- PROBLEM REQUIREMENTS:
Between the line containing "0.549 states/eV per atom" and the line containing "shear modulus (Hill average): 11.47 GPa" lies a run of lines; give that run again exactly, with both of those lines, and nothing else from the entries below.

::: DATA

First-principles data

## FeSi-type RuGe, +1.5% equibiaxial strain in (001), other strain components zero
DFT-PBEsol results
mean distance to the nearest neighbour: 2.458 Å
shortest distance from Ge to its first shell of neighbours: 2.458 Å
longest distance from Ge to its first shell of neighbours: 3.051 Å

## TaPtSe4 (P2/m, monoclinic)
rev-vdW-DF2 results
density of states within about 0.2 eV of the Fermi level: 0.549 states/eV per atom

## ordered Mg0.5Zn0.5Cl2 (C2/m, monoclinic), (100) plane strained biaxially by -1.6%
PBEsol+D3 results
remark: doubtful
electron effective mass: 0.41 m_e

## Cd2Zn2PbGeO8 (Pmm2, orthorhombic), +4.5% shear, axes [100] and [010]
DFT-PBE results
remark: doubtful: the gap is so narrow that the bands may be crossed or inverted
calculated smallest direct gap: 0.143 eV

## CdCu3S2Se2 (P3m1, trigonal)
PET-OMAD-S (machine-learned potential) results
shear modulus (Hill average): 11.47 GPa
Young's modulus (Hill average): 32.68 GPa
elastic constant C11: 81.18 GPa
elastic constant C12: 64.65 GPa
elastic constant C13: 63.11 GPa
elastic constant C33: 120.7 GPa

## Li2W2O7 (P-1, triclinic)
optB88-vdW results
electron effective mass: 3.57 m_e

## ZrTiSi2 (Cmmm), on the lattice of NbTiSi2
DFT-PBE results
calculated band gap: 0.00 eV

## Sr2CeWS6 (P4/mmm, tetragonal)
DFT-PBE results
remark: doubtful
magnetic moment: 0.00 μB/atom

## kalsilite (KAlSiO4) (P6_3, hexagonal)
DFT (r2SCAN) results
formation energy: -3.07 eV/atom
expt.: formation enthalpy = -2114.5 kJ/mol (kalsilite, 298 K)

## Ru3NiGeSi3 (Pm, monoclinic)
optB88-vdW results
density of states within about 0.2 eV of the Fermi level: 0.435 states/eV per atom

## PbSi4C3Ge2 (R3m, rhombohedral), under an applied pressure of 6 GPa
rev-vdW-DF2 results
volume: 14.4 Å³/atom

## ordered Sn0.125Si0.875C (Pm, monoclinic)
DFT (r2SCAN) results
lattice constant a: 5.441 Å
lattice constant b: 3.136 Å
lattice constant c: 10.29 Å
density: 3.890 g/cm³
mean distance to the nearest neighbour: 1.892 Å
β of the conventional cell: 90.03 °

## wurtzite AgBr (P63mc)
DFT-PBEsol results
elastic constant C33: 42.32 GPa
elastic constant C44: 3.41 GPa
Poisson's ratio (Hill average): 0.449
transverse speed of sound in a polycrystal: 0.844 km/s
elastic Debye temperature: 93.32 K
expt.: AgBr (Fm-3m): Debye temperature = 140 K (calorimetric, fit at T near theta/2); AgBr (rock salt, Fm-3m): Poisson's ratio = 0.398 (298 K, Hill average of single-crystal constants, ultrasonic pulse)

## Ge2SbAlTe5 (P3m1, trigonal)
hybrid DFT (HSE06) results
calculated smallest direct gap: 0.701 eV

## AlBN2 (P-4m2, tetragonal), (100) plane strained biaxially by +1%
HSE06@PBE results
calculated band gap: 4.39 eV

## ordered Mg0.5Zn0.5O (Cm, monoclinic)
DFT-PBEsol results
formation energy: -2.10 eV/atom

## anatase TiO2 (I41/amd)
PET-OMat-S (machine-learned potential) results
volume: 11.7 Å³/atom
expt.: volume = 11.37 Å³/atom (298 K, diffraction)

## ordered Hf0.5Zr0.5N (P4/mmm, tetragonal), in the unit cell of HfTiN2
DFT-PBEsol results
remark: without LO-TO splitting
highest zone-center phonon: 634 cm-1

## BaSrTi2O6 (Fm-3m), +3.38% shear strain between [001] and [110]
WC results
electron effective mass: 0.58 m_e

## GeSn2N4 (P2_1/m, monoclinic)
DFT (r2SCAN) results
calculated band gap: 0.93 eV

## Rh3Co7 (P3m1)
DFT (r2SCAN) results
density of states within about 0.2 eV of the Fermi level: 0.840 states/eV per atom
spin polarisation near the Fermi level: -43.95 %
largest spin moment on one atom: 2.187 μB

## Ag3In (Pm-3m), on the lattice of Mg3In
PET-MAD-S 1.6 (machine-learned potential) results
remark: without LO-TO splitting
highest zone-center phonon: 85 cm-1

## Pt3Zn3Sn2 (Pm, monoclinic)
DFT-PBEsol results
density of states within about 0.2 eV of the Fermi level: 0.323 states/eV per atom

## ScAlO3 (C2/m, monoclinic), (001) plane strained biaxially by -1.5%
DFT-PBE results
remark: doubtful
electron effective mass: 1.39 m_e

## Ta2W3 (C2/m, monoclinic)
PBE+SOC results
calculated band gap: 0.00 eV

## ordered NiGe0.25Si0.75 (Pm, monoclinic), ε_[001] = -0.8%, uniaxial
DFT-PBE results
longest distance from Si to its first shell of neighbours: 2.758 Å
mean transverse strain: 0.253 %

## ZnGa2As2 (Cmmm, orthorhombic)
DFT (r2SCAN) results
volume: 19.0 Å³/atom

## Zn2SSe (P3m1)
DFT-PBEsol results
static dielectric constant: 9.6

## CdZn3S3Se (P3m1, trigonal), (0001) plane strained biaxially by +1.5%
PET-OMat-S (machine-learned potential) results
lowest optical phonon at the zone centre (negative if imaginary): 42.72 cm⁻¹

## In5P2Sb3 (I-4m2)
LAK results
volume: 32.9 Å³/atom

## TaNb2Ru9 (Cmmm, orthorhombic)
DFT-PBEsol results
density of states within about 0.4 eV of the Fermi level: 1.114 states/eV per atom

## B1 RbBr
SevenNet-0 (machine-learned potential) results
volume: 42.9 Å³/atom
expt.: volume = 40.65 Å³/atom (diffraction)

::::::
::: DATA

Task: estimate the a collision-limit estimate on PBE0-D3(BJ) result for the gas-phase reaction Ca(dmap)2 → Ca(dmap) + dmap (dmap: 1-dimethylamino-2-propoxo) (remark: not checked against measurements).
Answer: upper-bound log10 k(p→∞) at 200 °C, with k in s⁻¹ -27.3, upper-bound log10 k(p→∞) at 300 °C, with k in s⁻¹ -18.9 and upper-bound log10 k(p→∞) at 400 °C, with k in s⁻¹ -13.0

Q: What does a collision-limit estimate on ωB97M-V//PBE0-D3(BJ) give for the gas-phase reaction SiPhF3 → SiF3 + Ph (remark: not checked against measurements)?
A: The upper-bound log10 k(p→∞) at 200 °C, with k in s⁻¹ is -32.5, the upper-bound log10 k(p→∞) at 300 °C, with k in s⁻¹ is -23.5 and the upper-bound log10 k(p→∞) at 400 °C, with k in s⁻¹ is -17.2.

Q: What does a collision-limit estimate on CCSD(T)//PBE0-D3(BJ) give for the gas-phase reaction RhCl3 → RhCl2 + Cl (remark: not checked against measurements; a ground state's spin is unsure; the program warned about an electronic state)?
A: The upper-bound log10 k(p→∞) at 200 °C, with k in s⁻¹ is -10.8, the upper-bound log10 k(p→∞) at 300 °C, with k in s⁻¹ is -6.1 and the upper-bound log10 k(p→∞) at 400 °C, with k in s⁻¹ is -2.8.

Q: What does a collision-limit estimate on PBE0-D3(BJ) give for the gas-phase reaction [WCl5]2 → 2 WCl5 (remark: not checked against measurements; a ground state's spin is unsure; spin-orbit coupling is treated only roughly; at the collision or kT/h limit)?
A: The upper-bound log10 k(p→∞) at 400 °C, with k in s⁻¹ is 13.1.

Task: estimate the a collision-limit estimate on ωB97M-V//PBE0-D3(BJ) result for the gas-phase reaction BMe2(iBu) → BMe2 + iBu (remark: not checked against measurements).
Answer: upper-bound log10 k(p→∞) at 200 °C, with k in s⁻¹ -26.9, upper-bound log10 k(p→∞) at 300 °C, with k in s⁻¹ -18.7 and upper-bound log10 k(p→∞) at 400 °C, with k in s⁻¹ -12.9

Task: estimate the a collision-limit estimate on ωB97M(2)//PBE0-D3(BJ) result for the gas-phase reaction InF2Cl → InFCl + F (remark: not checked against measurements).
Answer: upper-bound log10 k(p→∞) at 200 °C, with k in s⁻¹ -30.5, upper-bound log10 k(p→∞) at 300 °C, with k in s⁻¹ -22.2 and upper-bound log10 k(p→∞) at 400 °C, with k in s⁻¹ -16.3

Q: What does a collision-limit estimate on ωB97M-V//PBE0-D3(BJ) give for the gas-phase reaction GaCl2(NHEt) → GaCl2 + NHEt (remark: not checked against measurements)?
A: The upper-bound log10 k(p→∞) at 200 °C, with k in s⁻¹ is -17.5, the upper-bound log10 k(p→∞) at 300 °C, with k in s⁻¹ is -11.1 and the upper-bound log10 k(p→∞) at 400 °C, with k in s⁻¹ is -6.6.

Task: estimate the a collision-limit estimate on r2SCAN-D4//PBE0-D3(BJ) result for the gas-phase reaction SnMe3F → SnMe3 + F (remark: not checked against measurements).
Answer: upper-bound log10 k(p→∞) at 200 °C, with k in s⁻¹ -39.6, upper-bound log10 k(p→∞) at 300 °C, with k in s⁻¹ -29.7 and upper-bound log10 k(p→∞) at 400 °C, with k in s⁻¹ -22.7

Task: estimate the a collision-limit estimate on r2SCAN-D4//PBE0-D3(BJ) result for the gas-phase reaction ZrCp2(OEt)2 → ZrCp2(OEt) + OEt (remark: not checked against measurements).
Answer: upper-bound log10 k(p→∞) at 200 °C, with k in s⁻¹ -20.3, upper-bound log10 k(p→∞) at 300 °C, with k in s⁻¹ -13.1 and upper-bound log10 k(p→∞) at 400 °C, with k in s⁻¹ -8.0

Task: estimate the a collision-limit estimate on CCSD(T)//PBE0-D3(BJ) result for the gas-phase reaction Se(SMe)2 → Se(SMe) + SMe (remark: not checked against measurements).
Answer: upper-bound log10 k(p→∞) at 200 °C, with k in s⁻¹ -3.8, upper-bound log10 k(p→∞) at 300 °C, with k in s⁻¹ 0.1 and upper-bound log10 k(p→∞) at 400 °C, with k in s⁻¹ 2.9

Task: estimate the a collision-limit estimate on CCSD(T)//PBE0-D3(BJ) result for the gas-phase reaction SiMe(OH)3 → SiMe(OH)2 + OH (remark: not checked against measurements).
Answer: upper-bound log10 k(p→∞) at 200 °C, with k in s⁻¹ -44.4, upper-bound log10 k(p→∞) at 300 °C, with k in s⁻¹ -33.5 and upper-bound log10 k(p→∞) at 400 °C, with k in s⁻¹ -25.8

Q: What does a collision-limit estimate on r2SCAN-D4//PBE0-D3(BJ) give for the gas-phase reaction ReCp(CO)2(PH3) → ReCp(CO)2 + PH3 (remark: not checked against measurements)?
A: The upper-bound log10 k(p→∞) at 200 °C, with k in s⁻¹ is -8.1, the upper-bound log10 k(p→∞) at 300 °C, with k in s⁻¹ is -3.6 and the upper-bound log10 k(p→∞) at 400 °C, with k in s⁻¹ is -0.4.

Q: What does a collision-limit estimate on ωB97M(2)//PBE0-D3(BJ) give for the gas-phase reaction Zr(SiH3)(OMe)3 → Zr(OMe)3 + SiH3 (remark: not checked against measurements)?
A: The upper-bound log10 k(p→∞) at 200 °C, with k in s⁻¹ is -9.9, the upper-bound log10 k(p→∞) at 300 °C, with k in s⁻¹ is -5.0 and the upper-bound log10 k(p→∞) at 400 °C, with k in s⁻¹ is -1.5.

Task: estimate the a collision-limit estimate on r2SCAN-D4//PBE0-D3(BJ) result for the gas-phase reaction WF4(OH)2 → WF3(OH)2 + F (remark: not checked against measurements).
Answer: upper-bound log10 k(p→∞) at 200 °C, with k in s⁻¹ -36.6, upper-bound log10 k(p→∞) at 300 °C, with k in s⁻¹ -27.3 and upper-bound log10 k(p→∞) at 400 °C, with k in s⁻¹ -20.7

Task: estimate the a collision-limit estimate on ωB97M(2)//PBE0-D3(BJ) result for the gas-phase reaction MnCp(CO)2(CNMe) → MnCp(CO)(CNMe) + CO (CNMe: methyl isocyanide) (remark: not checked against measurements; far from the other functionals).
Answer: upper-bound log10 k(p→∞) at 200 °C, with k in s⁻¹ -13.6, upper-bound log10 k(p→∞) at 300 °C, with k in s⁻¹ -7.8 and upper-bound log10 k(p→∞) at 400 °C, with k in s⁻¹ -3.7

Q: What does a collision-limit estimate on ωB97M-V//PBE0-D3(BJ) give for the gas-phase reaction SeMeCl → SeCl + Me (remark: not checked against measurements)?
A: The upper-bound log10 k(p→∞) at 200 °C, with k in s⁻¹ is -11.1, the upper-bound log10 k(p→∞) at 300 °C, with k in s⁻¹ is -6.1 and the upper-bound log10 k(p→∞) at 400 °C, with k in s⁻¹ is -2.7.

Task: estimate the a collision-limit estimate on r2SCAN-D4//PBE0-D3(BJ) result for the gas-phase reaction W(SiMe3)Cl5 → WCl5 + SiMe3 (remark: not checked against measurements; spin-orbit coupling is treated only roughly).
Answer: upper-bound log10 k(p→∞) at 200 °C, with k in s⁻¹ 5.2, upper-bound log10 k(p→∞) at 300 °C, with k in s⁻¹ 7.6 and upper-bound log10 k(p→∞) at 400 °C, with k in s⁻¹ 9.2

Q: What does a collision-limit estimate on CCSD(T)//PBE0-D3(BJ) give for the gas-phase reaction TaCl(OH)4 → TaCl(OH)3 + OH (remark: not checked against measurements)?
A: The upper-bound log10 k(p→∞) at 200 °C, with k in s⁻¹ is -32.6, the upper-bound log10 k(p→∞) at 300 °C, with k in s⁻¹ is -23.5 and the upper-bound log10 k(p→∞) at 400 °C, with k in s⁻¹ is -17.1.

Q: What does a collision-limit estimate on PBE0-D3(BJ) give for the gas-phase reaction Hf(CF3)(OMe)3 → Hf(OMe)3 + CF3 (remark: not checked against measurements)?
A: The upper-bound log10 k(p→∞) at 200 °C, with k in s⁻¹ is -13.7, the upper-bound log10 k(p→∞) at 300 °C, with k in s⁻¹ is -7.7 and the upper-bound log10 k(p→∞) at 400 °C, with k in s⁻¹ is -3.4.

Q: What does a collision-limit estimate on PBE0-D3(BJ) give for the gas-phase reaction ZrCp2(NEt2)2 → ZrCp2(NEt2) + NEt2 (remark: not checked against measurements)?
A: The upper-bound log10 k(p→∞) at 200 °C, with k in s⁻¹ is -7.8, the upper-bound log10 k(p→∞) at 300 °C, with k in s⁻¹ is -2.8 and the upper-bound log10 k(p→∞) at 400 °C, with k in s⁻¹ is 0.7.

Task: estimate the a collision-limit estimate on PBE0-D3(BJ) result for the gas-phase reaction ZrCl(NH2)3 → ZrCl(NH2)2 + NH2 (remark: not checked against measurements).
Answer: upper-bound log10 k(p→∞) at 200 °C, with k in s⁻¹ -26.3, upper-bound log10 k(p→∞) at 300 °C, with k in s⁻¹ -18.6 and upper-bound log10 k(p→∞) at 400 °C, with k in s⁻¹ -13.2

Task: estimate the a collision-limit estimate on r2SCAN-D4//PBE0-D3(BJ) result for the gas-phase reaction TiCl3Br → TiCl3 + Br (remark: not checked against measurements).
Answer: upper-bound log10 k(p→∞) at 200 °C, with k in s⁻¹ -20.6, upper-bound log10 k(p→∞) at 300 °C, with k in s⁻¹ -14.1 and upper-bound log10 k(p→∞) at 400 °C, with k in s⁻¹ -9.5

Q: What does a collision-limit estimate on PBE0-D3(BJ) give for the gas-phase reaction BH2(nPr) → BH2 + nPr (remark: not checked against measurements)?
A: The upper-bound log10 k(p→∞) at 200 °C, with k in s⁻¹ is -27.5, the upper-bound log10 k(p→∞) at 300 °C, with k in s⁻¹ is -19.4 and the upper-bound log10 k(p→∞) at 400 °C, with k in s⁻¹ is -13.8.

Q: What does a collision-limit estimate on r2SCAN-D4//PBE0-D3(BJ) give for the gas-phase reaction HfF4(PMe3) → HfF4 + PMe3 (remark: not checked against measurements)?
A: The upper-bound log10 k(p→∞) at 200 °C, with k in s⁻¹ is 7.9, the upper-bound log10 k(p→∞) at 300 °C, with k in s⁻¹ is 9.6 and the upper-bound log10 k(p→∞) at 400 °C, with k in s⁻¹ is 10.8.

::::::
::: DATA

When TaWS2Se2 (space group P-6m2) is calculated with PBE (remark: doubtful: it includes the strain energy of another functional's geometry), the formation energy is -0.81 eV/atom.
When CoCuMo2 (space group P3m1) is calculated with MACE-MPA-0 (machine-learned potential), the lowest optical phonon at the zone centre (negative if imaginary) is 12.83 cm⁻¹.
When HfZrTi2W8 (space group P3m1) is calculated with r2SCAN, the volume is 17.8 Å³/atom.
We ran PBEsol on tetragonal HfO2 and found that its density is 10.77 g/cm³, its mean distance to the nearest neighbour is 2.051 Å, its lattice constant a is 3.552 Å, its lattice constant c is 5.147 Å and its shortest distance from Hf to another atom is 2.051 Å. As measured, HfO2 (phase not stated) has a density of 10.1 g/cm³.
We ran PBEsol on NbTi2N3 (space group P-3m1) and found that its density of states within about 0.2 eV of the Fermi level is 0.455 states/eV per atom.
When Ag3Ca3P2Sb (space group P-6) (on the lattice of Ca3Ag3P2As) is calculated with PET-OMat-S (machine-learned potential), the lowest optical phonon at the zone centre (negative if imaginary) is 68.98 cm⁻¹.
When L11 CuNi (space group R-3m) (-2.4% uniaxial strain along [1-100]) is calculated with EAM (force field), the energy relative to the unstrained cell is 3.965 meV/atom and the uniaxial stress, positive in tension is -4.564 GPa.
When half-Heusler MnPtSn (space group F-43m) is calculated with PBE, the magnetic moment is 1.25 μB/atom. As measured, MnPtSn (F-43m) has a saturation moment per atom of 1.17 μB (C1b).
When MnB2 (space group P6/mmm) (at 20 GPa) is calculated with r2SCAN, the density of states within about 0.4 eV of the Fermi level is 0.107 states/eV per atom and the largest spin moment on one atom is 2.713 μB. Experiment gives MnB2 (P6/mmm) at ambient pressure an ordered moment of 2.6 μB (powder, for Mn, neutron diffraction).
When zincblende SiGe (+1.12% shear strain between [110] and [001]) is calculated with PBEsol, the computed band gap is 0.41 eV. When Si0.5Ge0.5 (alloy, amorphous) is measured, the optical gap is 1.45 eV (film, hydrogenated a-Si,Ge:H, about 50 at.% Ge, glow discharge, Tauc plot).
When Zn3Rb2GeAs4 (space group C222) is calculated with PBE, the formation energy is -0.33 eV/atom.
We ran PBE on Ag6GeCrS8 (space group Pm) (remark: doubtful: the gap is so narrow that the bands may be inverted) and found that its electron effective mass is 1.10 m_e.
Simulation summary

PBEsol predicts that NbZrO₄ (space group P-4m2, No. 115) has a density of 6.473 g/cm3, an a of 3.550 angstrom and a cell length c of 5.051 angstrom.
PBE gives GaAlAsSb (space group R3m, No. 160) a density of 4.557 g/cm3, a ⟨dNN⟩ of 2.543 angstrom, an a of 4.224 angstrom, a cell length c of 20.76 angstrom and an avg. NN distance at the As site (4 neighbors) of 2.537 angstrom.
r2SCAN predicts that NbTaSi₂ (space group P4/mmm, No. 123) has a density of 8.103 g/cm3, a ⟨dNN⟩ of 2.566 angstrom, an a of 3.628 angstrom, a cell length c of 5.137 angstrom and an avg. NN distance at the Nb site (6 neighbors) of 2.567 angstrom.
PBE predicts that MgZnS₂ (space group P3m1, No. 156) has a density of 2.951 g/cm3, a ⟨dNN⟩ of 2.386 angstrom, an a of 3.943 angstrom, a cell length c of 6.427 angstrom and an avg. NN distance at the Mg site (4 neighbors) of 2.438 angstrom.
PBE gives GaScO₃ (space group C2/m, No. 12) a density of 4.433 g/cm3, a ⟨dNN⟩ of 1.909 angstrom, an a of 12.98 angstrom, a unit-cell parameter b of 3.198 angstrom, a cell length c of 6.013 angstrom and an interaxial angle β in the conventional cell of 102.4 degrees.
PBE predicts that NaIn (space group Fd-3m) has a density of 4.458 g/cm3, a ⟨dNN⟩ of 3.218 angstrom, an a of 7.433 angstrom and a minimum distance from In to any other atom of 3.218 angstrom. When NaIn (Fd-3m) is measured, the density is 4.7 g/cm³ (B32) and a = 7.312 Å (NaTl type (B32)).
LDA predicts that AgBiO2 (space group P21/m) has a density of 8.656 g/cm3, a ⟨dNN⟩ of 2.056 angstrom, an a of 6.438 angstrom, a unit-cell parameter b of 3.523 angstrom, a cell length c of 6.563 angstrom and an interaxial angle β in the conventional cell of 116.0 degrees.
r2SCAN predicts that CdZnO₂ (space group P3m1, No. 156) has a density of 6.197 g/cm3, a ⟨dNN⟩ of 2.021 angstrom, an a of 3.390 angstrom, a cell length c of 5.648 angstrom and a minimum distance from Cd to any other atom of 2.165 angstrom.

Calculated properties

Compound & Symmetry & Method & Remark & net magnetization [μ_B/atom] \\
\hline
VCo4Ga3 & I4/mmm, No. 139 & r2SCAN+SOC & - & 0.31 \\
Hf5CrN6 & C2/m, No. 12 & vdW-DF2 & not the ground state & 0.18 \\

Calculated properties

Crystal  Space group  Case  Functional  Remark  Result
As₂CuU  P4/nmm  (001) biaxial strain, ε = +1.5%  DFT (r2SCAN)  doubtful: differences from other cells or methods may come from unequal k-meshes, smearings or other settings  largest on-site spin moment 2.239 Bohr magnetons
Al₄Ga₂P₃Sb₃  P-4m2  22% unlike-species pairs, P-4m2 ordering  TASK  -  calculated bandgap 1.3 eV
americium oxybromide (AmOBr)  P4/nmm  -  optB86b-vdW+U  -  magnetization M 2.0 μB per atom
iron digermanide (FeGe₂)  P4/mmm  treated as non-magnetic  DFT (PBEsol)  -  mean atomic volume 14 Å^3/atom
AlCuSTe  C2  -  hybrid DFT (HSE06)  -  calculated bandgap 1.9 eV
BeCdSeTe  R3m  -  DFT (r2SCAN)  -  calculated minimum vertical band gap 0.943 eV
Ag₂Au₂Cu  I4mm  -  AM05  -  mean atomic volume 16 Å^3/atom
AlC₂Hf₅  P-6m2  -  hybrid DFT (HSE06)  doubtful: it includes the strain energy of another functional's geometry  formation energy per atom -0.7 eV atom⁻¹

::::::

- SOLUTION TO THIS EXERCISE:
density of states within about 0.2 eV of the Fermi level: 0.549 states/eV per atom

## ordered Mg0.5Zn0.5Cl2 (C2/m, monoclinic), (100) plane strained biaxially by -1.6%
PBEsol+D3 results
remark: doubtful
electron effective mass: 0.41 m_e

## Cd2Zn2PbGeO8 (Pmm2, orthorhombic), +4.5% shear, axes [100] and [010]
DFT-PBE results
remark: doubtful: the gap is so narrow that the bands may be crossed or inverted
calculated smallest direct gap: 0.143 eV

## CdCu3S2Se2 (P3m1, trigonal)
PET-OMAD-S (machine-learned potential) results
shear modulus (Hill average): 11.47 GPa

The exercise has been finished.